About this exercise ::
Starting at the line that contains "First-principles data" and ending at the line that contains "693 cm⁻¹ | - |", the lines below are to be given again exactly, with nothing added.

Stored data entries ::
□ □ □

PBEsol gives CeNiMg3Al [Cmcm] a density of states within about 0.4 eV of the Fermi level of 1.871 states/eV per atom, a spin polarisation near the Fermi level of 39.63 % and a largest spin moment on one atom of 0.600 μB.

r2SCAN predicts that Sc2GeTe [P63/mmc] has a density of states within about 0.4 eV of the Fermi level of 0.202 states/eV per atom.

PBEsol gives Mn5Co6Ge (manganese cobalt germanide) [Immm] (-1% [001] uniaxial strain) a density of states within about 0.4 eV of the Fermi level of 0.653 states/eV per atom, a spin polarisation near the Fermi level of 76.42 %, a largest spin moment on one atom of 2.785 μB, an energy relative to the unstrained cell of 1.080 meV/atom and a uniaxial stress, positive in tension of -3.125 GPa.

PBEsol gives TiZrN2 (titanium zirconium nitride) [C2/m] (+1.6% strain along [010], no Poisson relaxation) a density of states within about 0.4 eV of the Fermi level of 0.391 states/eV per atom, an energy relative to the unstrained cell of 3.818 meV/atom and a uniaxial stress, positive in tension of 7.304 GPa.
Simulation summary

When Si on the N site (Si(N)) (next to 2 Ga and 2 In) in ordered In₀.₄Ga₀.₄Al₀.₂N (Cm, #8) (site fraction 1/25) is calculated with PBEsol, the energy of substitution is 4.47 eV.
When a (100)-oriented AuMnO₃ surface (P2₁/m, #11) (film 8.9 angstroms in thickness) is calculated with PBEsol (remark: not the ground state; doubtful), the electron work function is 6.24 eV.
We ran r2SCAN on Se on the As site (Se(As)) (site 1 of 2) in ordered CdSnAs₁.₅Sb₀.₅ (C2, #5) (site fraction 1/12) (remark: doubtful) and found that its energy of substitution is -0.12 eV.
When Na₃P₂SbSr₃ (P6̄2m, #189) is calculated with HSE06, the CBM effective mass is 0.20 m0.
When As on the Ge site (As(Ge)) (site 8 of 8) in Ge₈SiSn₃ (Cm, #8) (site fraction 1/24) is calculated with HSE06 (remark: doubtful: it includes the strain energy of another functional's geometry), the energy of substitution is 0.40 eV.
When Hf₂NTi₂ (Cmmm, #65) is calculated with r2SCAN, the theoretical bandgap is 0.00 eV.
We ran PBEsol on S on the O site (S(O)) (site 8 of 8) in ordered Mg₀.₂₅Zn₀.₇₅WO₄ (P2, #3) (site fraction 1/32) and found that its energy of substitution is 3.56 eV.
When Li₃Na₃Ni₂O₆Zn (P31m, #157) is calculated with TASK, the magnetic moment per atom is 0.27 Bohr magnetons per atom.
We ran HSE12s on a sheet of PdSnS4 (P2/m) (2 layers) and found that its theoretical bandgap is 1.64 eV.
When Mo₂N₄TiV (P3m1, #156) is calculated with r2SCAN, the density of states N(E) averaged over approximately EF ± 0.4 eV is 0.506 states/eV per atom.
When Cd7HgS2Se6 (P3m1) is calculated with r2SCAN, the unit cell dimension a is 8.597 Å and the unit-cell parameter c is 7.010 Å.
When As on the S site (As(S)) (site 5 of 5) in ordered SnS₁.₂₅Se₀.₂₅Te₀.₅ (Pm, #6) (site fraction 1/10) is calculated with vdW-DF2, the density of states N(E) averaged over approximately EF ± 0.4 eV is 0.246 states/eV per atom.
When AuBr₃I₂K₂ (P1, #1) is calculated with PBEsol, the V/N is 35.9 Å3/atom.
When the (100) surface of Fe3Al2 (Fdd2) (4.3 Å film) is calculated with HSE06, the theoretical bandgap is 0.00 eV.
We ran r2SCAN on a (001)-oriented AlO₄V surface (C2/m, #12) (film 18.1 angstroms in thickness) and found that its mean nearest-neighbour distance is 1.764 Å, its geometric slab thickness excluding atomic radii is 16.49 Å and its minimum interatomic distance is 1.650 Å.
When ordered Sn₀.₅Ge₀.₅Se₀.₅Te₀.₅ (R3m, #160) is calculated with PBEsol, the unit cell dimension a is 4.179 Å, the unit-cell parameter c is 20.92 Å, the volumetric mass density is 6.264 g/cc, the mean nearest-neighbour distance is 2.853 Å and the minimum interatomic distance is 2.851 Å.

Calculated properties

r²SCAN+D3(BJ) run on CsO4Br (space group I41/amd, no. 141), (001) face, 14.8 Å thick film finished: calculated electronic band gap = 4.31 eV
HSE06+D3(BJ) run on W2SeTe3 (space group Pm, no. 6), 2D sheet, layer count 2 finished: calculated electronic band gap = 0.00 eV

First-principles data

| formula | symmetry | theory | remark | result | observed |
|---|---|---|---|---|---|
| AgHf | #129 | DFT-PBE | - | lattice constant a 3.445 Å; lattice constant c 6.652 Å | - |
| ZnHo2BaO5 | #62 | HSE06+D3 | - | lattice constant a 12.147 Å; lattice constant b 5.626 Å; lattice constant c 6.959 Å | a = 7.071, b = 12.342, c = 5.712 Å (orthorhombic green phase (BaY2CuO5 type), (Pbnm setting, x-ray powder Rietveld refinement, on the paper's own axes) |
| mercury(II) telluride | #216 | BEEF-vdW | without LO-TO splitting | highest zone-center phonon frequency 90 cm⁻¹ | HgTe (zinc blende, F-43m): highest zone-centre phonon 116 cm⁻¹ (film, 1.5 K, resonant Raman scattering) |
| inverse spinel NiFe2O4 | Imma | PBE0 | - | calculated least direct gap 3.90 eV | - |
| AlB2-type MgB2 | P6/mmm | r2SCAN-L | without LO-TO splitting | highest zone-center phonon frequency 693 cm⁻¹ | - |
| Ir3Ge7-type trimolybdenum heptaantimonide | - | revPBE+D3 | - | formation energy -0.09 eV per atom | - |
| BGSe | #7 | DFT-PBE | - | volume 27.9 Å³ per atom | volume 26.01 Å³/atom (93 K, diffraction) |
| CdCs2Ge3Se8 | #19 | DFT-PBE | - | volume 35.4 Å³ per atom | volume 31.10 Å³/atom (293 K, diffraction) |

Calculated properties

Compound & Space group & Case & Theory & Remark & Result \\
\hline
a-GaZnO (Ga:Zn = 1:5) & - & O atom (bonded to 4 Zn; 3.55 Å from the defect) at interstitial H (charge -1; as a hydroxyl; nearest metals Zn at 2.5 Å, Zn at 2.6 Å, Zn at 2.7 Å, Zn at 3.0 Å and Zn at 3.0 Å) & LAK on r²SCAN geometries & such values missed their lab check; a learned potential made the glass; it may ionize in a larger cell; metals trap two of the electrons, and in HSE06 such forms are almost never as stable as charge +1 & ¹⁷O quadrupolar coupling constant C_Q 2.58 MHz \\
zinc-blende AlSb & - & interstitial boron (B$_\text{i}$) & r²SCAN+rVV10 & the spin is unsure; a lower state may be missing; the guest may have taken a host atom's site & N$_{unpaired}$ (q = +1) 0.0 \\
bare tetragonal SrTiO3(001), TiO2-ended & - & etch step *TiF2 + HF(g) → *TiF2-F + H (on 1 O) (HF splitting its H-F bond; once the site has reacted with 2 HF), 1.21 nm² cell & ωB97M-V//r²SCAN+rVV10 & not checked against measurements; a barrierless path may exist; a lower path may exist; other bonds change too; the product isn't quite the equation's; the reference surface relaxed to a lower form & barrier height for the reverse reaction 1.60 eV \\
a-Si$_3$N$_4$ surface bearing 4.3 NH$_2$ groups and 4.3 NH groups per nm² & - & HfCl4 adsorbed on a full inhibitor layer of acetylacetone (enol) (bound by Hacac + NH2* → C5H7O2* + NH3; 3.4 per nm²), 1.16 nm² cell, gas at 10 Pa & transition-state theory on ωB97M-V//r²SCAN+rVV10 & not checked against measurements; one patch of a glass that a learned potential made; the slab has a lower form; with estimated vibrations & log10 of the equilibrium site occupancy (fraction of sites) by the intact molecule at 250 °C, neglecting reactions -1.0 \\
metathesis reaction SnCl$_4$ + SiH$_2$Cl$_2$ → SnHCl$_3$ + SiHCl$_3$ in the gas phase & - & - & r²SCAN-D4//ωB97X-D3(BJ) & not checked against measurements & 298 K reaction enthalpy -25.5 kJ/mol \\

□ □ □

Task output ::
First-principles data

| formula | symmetry | theory | remark | result | observed |
|---|---|---|---|---|---|
| AgHf | #129 | DFT-PBE | - | lattice constant a 3.445 Å; lattice constant c 6.652 Å | - |
| ZnHo2BaO5 | #62 | HSE06+D3 | - | lattice constant a 12.147 Å; lattice constant b 5.626 Å; lattice constant c 6.959 Å | a = 7.071, b = 12.342, c = 5.712 Å (orthorhombic green phase (BaY2CuO5 type), (Pbnm setting, x-ray powder Rietveld refinement, on the paper's own axes) |
| mercury(II) telluride | #216 | BEEF-vdW | without LO-TO splitting | highest zone-center phonon frequency 90 cm⁻¹ | HgTe (zinc blende, F-43m): highest zone-centre phonon 116 cm⁻¹ (film, 1.5 K, resonant Raman scattering) |
| inverse spinel NiFe2O4 | Imma | PBE0 | - | calculated least direct gap 3.90 eV | - |
| AlB2-type MgB2 | P6/mmm | r2SCAN-L | without LO-TO splitting | highest zone-center phonon frequency 693 cm⁻¹ | - |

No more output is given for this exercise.